■ **Brief**: Below are records; reproduce exactly the lines from the one that has "ScPO4 (I-4) by" through the one that has "CoCsHoSe₃ (Cmcm) by", ends included, and nothing more.

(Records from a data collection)
------------

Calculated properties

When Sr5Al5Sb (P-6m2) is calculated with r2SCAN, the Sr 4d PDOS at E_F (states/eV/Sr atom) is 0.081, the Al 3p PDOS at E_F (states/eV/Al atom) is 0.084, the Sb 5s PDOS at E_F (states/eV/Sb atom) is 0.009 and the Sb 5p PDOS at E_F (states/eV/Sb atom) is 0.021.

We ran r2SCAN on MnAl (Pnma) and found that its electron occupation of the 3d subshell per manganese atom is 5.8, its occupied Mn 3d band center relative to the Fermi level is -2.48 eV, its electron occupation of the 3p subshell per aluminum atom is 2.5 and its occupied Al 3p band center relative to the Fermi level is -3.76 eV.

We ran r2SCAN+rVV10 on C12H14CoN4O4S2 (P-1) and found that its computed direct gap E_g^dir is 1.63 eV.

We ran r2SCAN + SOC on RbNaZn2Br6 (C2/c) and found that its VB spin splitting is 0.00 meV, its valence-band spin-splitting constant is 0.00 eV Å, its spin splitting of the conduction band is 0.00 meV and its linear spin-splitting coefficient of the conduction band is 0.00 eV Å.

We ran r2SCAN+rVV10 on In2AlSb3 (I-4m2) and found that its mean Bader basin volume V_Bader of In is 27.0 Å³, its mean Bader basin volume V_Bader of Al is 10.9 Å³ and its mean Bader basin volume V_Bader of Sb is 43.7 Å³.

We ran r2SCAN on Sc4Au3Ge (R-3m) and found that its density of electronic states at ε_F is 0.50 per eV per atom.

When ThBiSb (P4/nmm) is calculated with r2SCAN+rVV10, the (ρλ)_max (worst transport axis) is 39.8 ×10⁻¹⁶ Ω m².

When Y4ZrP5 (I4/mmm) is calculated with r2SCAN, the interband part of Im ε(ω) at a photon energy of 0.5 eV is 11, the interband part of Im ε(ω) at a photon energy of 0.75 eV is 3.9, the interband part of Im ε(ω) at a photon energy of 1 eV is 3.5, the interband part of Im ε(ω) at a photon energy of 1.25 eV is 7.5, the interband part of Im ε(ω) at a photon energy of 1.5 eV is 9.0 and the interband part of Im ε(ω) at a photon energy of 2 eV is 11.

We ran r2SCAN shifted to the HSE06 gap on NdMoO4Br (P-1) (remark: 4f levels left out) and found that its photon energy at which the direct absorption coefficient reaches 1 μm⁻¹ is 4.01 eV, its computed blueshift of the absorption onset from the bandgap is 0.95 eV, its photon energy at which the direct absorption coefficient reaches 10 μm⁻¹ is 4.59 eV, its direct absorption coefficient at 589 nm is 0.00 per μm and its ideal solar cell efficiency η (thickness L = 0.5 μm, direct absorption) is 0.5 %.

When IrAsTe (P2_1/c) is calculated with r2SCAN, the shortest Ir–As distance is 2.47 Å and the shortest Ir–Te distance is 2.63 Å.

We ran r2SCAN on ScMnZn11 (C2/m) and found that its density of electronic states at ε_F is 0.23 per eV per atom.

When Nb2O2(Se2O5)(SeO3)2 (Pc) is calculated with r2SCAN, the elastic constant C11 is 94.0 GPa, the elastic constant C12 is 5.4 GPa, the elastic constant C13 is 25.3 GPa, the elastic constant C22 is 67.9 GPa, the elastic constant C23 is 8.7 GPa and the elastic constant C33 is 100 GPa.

------------

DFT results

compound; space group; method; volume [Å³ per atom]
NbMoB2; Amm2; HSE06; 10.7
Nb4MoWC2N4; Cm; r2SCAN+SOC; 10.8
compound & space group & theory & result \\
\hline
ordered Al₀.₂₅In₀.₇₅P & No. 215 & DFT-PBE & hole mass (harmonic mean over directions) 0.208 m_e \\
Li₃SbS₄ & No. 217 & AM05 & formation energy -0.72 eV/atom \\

------------

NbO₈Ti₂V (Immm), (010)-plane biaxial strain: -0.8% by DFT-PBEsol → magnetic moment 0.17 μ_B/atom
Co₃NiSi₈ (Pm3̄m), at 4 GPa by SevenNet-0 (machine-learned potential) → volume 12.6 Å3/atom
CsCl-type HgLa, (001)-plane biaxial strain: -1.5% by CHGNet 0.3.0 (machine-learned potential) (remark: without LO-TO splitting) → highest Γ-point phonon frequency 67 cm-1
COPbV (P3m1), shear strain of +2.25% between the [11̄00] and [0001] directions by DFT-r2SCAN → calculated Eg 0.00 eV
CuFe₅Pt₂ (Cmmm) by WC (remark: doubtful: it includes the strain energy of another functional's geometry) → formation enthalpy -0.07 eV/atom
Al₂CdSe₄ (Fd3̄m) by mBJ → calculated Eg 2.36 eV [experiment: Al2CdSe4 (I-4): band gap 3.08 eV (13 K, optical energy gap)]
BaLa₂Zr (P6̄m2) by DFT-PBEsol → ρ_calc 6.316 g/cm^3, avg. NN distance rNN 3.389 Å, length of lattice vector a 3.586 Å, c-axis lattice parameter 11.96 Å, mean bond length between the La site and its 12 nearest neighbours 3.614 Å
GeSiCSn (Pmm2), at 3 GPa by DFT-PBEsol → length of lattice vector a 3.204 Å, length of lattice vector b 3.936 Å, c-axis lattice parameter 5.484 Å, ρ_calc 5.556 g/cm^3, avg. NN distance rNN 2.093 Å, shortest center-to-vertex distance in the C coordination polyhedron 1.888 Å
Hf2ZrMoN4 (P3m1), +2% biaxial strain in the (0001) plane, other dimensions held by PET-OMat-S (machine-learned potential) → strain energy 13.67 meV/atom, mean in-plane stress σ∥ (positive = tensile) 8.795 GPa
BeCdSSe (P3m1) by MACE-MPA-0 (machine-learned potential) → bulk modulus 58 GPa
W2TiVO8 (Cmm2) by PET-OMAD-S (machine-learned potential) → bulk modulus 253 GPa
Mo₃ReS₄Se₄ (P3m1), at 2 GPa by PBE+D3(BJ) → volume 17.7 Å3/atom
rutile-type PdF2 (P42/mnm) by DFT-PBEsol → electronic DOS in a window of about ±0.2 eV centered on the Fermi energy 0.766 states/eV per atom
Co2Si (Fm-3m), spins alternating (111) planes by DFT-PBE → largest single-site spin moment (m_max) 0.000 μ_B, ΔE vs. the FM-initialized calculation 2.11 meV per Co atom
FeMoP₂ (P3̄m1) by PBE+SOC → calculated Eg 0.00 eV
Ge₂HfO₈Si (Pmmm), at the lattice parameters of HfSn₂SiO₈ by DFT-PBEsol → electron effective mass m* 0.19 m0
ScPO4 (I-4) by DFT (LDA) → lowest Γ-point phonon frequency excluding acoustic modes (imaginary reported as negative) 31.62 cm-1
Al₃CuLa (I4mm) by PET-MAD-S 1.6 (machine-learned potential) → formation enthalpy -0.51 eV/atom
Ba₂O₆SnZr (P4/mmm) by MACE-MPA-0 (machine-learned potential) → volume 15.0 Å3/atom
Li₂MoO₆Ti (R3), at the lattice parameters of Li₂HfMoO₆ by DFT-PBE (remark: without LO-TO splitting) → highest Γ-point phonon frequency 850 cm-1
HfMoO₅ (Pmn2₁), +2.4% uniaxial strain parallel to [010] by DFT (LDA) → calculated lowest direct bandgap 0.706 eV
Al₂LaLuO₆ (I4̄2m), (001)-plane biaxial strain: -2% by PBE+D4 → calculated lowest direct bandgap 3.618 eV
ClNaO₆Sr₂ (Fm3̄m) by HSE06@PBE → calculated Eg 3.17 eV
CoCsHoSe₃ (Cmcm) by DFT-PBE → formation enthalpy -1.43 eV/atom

------------

■ **Task response**:
ScPO4 (I-4) by DFT (LDA) → lowest Γ-point phonon frequency excluding acoustic modes (imaginary reported as negative) 31.62 cm-1
Al₃CuLa (I4mm) by PET-MAD-S 1.6 (machine-learned potential) → formation enthalpy -0.51 eV/atom
Ba₂O₆SnZr (P4/mmm) by MACE-MPA-0 (machine-learned potential) → volume 15.0 Å3/atom
Li₂MoO₆Ti (R3), at the lattice parameters of Li₂HfMoO₆ by DFT-PBE (remark: without LO-TO splitting) → highest Γ-point phonon frequency 850 cm-1
HfMoO₅ (Pmn2₁), +2.4% uniaxial strain parallel to [010] by DFT (LDA) → calculated lowest direct bandgap 0.706 eV
Al₂LaLuO₆ (I4̄2m), (001)-plane biaxial strain: -2% by PBE+D4 → calculated lowest direct bandgap 3.618 eV
ClNaO₆Sr₂ (Fm3̄m) by HSE06@PBE → calculated Eg 3.17 eV
CoCsHoSe₃ (Cmcm) by DFT-PBE → formation enthalpy -1.43 eV/atom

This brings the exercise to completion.